If your system is a high-read and low-criticality system then this is the most resilient default setting.
- TTL Jitter: Stampedes after often synchronized If many keys share the same TTL, it creates a coordinated load spike. Adding randomness to the TTL spreads the load.
final_ttl = fixed_ttl(60s) + randomness(0..10s)
This smooths backend load and reduces coordinated expiry. It is a low-effort mitigation strategy to prevent predictable bursts.
- Negative Caching: Not all stampedes arise from existing data, some also come from missing data.
If a key does not exist then every request is a
cache missand hits the DB.
Sending CACHE_NOT_FOUND is an acceptable way of avoiding this issue. You can
use this for user lookups or feature flags. The trade-off is that you require
careful invalidation and you risk caching a temporary absence state.
Some Examples in Production
Example 1: User Profile Service
-
Use a read-through cache with explicit invalidation + TTL
-
Profiles are read heavy, updates are not frequent but correctness matters.
-
A slight staleness window after the update is acceptable for all viewers except the user to whom the profile belongs to. You can set a cookie flag for this particular user’s request to directly hit the DB.
Example 2: Product Catalog in eCommerce
-
Use a state-while revalidating with long TTLs
-
Again the read volume is high and data changes infrequently
-
The difference from previous example is that previously we have to invalidate cache quickly so that it reflects fast. Cache is evicted on write immediately.
-
But here, we need to prioritize serving and then slowly warming up the correctness in the background. There is no cache eviction but overwrite.
Example 3: High-Frequency Counters
-
Use a write-behind cache with batch writes to DB
-
Due to the massive write volume when it comes to counters, the exact real-time value is often not required.
-
Eventual consistency is acceptable. All you need is a flush logic that triggers periodically and must be idempotent to avoid duplicate.
-
Duplicate updates in the case of counters can be a very scary situation
x becoming 4x instead of 2x
Example 4: Auth / Permission Systems
-
Use a short TTL with explicit invalidation strategy
-
Incorrect data in this scenario creates a security nightmare.
-
Systems like this have high cache churn and increase backend load so you need to look for tools and technologies to combat that.
Common Pitfalls to Avoid
- Cache is not a source of truth. The DB is the source of truth.
- Don’t use TTL blindly as it leads to subtle bugs.
- Most systems are not uniform. A small subset of keys dominate traffic. Design for hot keys explicitly.
- Every cache interaction is a distributed system problem and they do happen in prod
- Cache write fails
- DB write succeeds
- Network partition
- Don’t use write-behind caching for critical data.
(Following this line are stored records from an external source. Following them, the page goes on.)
Simulation summary

r2SCAN+rVV10 run on freestanding ZrO₂ membrane with (111) faces and 5 cation layers, derived from the monoclinic P21/c polymorph, both in-plane lattice parameters strained by -1.5%, bare faces (remark: not checked against measurements) finished: average Bader charge on the cations of cation plane 1, counting inwards from the surface (mean of the two sides) = 2.63 e, average Bader charge on the cations of cation plane 2, counting inwards from the surface (mean of the two sides) = 2.67 e, average Bader charge on the cations of cation plane 3, counting inwards from the surface (mean of the two sides) = 2.67 e
DFT-r2SCAN run on one F atom replacing one O atom in a-In₂O₃, O site with original O–In bond lengths of 2.12, 2.15, 2.17 and 2.47 Å, EF at the CBM, referenced to ½F₂ and ½O₂ (remark: a learned potential made the glass; not checked against measurements; one site in one model) finished: formation energy in charge state +1 = -1.73 eV
r2SCAN+rVV10 run on the coincidence interface of NiAl(110) with two sheets of graphene, matched at 9:20 surface cells, rotated by 30°, graphene strained by 0.8% and -1.2% (remark: the same calculation in r2SCAN missed its lab check; an idealized interface) finished: interfacial adhesion energy = 0.39 J m⁻²
DD-PBE0 on HSE06 geometries run on baddeleyite-type hafnium dioxide, Ruᵢ, charge +2, spin 1, about Ci symmetry, nucleus: Hf with 7 O at 2.03 to 2.23 Å, 3.8 Å from the atom with the most spin, mean of 2 alike (remark: the ground state is unsure) finished: Voronoi spin population of the atom = 0.004 electrons
scalar-relativistic MP2 run on single gas-phase pair of neutral Cl and Co atoms, lowest-lying state found, measured from the free-atom dissociation limit (remark: not checked against measurements) finished: interatomic potential energy U(r) at r = 1.8 Å = -3.040 eV
transition-state theory on r2SCAN+rVV10 run on 2×1 reconstruction of the Si₀.₅Ge₀.₅ (100) surface terminated with one chlorine per dimerized atom, reaction SiH2Cl2 → SiH2Cl* + Cl* (opening one of the surface's Si-Ge bonds), lateral cell area 1.22 nm², under 10 Pa of gas (remark: this method missed its lab check on sticking probabilities; a lower path may exist; one random arrangement of the alloy; with estimated vibrations) finished: log10(A / s⁻¹) for the reaction from the adsorbed state at 250 °C = 11.4, log10(k/s⁻¹) from the adsorbed state at 250 °C = -11.4
CCSD(T)//ωB97X-D3(BJ) run on the gas-phase dissociative ionization e⁻ + NiMe2 → NiMe + CH3⁺ + 2 e⁻ (remark: not checked against measurements; a ground state's spin is unsure) finished: thermodynamic energy threshold E_thr at 0 K = 11.63 eV
DD-PBE0 run on interstitial O₂ in amorphous Ga-Zn-O (Ga:Zn = 1:5), at a site beside a void where it rests at charge 0 as a triplet O2 molecule, with O bonded to Zn at 2.44 Å, and O bonded to Zn at 2.40 Å, Fermi level at the conduction band minimum, against O2 gas (remark: a learned potential made the glass; not checked against measurements, and a related check on crystals missed; without dispersion; one site in one model) finished: formation energy in charge state 0 = 1.28 eV, formation energy in charge state -1 = -0.23 eV, formation energy in charge state -2 = -1.61 eV
DFT-r2SCAN run on trivalent Si center back-bonded to two Si atoms and one O atom near the Si(001)/SiO₂ interface, 1.2 Å into the Si from interface 1, total charge 0, reaction: Si• + H2O → Si-OH + H (remark: one path at one site in one model; the released atom ends up bonded, not free; an end point may not be fully relaxed; more than one step, with one saddle converged; the path dips below its start; only H's modes are counted; not checked against measurements) finished: ΔE_ZPE‡ (forward, H) = -0.226 eV, zero-point energy contribution to the forward reaction barrier for deuterium = -0.160 eV, zero-point contribution to the barrier of the back reaction with hydrogen = -0.099 eV, zero-point contribution to the barrier of the back reaction with deuterium = -0.070 eV, zero-point energy correction to the reaction energy, with hydrogen = -0.127 eV, ZPE correction to the reaction energy (D) = -0.090 eV
detailed balance with unit sticking on RPBE//rev-vdW-DF2 run on Ir(EtCp)(chd) adsorbed on Ir(211), chd: 1,3-cyclohexadiene (remark: the same calculation in rev-vdW-DF2 missed its lab check on binding energies) finished: base-10 logarithm of the desorption rate constant in s⁻¹ at 200 °C = -1.3, base-10 logarithm of the desorption rate constant in s⁻¹ at 300 °C = 2.3, base-10 logarithm of the desorption rate constant in s⁻¹ at 400 °C = 4.8
DFT-r2SCAN run on Sb segregant at the coincidence interface between Cu(111) and β-Si₃N₄(0001), substitution at the most open Cu site, coverage one solute per 0.50 nm², 9 and 1 surface cells matched, relative rotation 0°, Si₃N₄ strained -0.3% and -0.3% (remark: not checked against measurements; an idealized interface, with no sites tried inside the Si3N4) finished: segregation energy ΔE_seg from a bulk Cu substitutional site (negative if bound) = -0.62 eV
transition-state theory on r2SCAN+rVV10 run on a-SiO₂ slab with 4.1 surface OH per nm², reaction O-H* + MoOF4 → O-MoOF3* + HF at a full inhibitor layer of (dimethylamino)trimethylsilane (bound by SiMe3(NMe2) + H* → SiC3H9* + C2H7N; 2.8 per nm²), less one molecule per cell,, lateral cell area 1.45 nm², under 10 Pa of gas (remark: not checked against measurements; one patch of a glass that a learned potential made; the slab has a lower form; with estimated vibrations) finished: log10 k in s⁻¹ for the product desorption step at 400 °C = 9.8, log10 of the reaction probability per impingement at T = 400 °C = -5.3
r2SCAN+rVV10 run on short-circuited NiSi₂(001)/ZrO₂(001)/NiSi₂(001) capacitor with a ferroelectric Pca2_1 film and Si-terminated electrodes, idealized single-domain stack with sharp interfaces, film of 8 cation planes, its in-plane lattice imposed on NiSi₂ (CaF2 prototype), polarization taken as the change from cubic fluorite (remark: not checked against measurements) finished: lower principal value of the electrode's lattice-mismatch strain when fitted to the film (positive if stretched) = -5.8 %, electrode ε1 (higher principal value, matched to film, tensile +) = -1.9 %
PBEsol on r2SCAN geometries run on carborundum (F4̄3m), Si-site V at the (111) ESF, charge state +1 (remark: not checked against measurements) finished: dopant segregation energy at the site closest to the fault plane, taken from the side of the polar fault with the lower dopant energy, negative values meaning segregation is favored = 0.204 eV, dopant segregation energy at the most favorable site near the fault, taken from the side of the polar fault with the lower dopant energy, negative values meaning segregation is favored = 0.078 eV
DFT-HSE06 run on O vacancy near the amorphous SiO₂/amorphous InGaZnO₄ interface (model 2), 5.4 Å into the amorphous SiO2 from interface 1, total charge 0, reaction: Si-Si + H2S → Si-SH + H-Si (remark: one path at one site in one model; an end point may not be fully relaxed; not checked against measurements) finished: Ea,fwd = 2.17 eV, reverse activation energy = 1.79 eV, reaction energy (negative = exothermic) = 0.37 eV
RPBE on r2SCAN+rVV10 geometries run on Pt(111)/wz-Al₀.₆₇Sc₀.₃₃N(0001)/Pt(111) heterostructure under short-circuit conditions, 8 cation planes thick, ordered alloy with zigzag chains of the rarer cation, fcc Pt strained to fit the film, abrupt single-domain model, with Mg in place of all the outermost cations at its top interface, polarized away from the top interface (remark: not checked against measurements) finished: E⊥ in the film (normal to the film plane, negative if opposing P) = 0.0 MV/cm
RPBE-D3//r2SCAN+rVV10 run on nitrogen adatom on hydrogen-terminated silicon (100)-(2×1) with one hydrogen atom on each dimer atom, adsorbate loading of 0.85 per nm² (remark: not checked against measurements; the gap nearly closes, so it's sensitive to the cell and method; a bond of the surface opens) finished: energy of adsorption, negative when adsorption is favorable = -4.60 eV, ΔE_ads relative to ½ N₂(g) = 0.46 eV
DFT-r2SCAN run on a-In-Ga-O (cation ratio In:Ga = 3:1), O atom (bonded to 3 In; to 4 In without the defect; 3.28 Å from the defect) at an O vacancy (charge +2; the missing O was bonded to 4 In; nearest metals In at 2.0 Å, In at 2.2 Å, In at 2.3 Å, In at 3.0 Å and Ga at 3.2 Å) (remark: such values missed their lab check; a learned potential made the glass) finished: ¹⁷O quadrupolar coupling constant C_Q = 4.13 MHz, quadrupolar asymmetry parameter ηQ = 0.23
rev-vdW-DF2 run on reaction Rh(EtCp)(cod)* → Rh(cyclo[CH2CH2CHCHCH2CHCHCH])(EtCp)* + H* on Rh(211), cod: 1,5-cyclooctadiene (remark: the barrier may be far too high, as the path may not begin at the reactant's lowest pose) finished: dTS(C-H), breaking bond = 1.56 Å, rigid-slab imaginary frequency at the first-order saddle point, given as a positive number = 617 1/cm, net atomic Bader charges summed over the adsorbate in the transition state = -0.32 e, zero-point energy correction to the forward activation energy = -0.27 eV
HSE06 on r2SCAN+rVV10 geometries run on tetragonal P42/nmc phase of Hf₀.₅Zr₀.₅O₂ with La (12.5% of cation sites) and Ge (6.25% of cation sites), charge-balanced by vacancies on 3.12% of the O sublattice, zero stress, one Hf₁₃Zr₁₃La₄Ge₂O₆₂ special quasirandom structure (SQS) (remark: not checked against measurements; the tetragonal cell is distorted, and is tetragonal only on average) finished: highest occupied level relative to that of the polar Pca2_1 phase, aligned at the anions = 0.00 eV, ΔE_CBM vs polar Pca21 phase (anion alignment) = 0.11 eV
HSE06 ΔSCF on r2SCAN geometries run on a-InGaZnO (In:Ga:Zn = 1:3:6), O atom (neighbours Ga at 1.87 Å (which has 4 O), Zn at 2.07 Å (4 O), Zn at 2.07 Å (4 O), In at 2.24 Å (5 O)), quenched sample no. 3, free of defects (remark: not checked against measurements; a learned potential made the glass) finished: O 1s core-level shift (CLS) from the mean O binding energy in the pristine film = 0.13 eV
DFT-r2SCAN run on Ir3Sn7 (Im-3m), r2SCAN structure finished: average carrier speed at the Fermi level = 3.80 ×10⁵ m/s
DFT (LDA) run on Mg-Nb co-doped wurtzite GaN with 4.17% Mg and 2.08% Nb on the cation sites, stress-free, one Ga₄₅Mg₂NbN₄₈ SQS, homogeneous ferroelectric reversal along the path through the layered-hexagonal nonpolar reference (remark: the same calculation in r2SCAN+rVV10 missed its lab check; real films switch at far lower fields) finished: intrinsic coercive field from the maximum slope of the switching path, forward = 36.9 MV/cm, intrinsic Ec from the steepest slope of the path (backward) = 37.0 MV/cm
DFT-r2SCAN run on aluminium (Fm3̄m), tensile loading in the [211] direction, uniaxial stress state (remark: past the first instability in r2SCAN) finished: E_strain at tensile strain ε = 15% = 84.3 meV/atom, E_strain at tensile strain ε = 17.5% = 105.9 meV/atom, E_strain at tensile strain ε = 20% = 127.4 meV/atom, E_strain at tensile strain ε = 22.5% = 148.2 meV/atom
DFT-r2SCAN run on InGaZnO₄ quenched into the amorphous state at 3 K ps⁻¹, In atom (bonded to 6 O; 3.93 Å from the defect) at interstitial H (charge +1; as a hydroxyl; nearest metals Ga at 2.3 Å, Ga at 2.4 Å, In at 2.6 Å, Ga at 3.0 Å and Ga at 3.0 Å) (remark: not checked against measurements; a learned potential made the glass; without the cell's charged background, about 0.2 eV higher per unit of positive charge; with the core hole its sign may differ) finished: In 1s BE shift (initial state only) vs. mean In BE of the defect-free film = 0.11 eV, In 1s BE shift (initial state only, same atom, defective minus pristine) = 0.12 eV
DFT-r2SCAN run on Al_Hf in a stack of (010)-oriented m-HfO₂ between (111)-oriented Pt electrodes, site in the monoclinic-phase HfO₂ film with 7 O bonds, 3.1 Å from the electrode's outermost plane at interface 1, 9.4×10¹³ cm⁻² (remark: one site in one model; the defect moves or rebonds away from this site; only its sign was checked against measurements) finished: Δφbn (positive if EWF rises) = 0.10 eV
ωB97X-D3(BJ) run on gaseous S2Cl2⁺, doublet, cation of: disulfur dichloride finished: per-atom Cl Hirshfeld charge = 0.17 e, per-atom S Hirshfeld charge = 0.33 e, Hirshfeld spin population on each Cl atom = 0.08, Hirshfeld spin population on each S atom = 0.42
HSE06 on r2SCAN geometries run on a-InGaZnO (In:Ga:Zn = 1:1:2), O atom (bonded to 2 In and 2 Zn; 3.11 Å from the defect) at interstitial H (charge +1; as a hydroxyl; nearest metals Zn at 2.5 Å, Zn at 2.6 Å, In at 2.8 Å, Zn at 2.8 Å and Zn at 2.9 Å) (remark: such values missed their lab check; a learned potential made the glass) finished: ¹⁷O quadrupolar coupling constant C_Q = -2.46 MHz
r2SCAN+rVV10//rev-vdW-DF2 run on the reaction CHNH* → CNH* + H* on Si-terminated PtSi(011) (axes b < a < c) (remark: the same calculation in rev-vdW-DF2 missed its lab check) finished: energy barrier for the surface reaction from the adsorbed initial state = 1.61 eV
r2SCAN+rVV10 on rev-vdW-DF2 geometries run on bare W(110) surface, ordered monolayer of the alkyne C14H26 (R-C≡CH → RCC* + ½ H2, R = dodecyl) (remark: this kind of calculation missed its lab check) finished: packing density with the lowest energy per molecule among 3.54, 4.04 and 4.72 = 3.54 molecules/nm²
DFT-r2SCAN run on a-Ga-Zn-O (cation ratio Ga:Zn = 1:2), O atom (bonded to 2 Ga and 1 Zn; to 3 Ga without the defect; 2.84 Å from the defect) at an O vacancy holding one H (charge -1; as H on metal; the missing O was bonded to 2 Ga and 2 Zn; nearest metals Ga at 1.8 Å, Zn at 2.6 Å, Zn at 2.8 Å, Zn at 3.3 Å and Zn at 3.4 Å) (remark: such values missed their lab check; a learned potential made the glass; metals trap two of the electrons, and in HSE06 such forms are almost never as stable as charge +1; includes a lasting rearrangement of the glass) finished: ¹⁷O quadrupolar coupling constant C_Q = 5.02 MHz, quadrupolar asymmetry parameter ηQ = 0.56
PBE0-D3(BJ) on r2SCAN+rVV10 geometries run on non-crystalline Zr₂Al₂O₇, reaction Al-O + NH3 → Al-NH2 + H-O of one molecule with one Al-O bond, at a 1.78 Å scissile bond chosen as representative, where the attacked aluminum has 5 O ligands and the leaving oxygen binds 2 Al and 1 Zr at 95° and 136° to the bond (remark: the same calculation in r2SCAN+rVV10 missed its lab check on reaction energies; a learned potential made the glass; other bonds change too; the search is unsure in glasses with a metal; the attacked bond doesn't fully break; includes a lasting rearrangement of the glass) finished: product-state energy with the free molecule plus empty glass as the zero of energy (negative = more stable) = 1.11 eV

This is how you lose data without noticing.
Conclusion
Before you introduce caches into your system, always make sure to answer the following questions:
-
What is the source of truth ?
-
How much staleness of data can the system allow ?
-
What happens on partial failure ?
-
What happens under load ?
Caching ought not to be treated just as a performance optimization. It’s a trade-off between speed, consistency and failure handling. Most cache-related outages are not caused by the cache itself. They are a byproduct of assumptions about freshness, traffic patterns and failure modes that do not hold in production.
Caching as a first-class citizen of your system absorbs load. As a shortcut, it amplifies failure!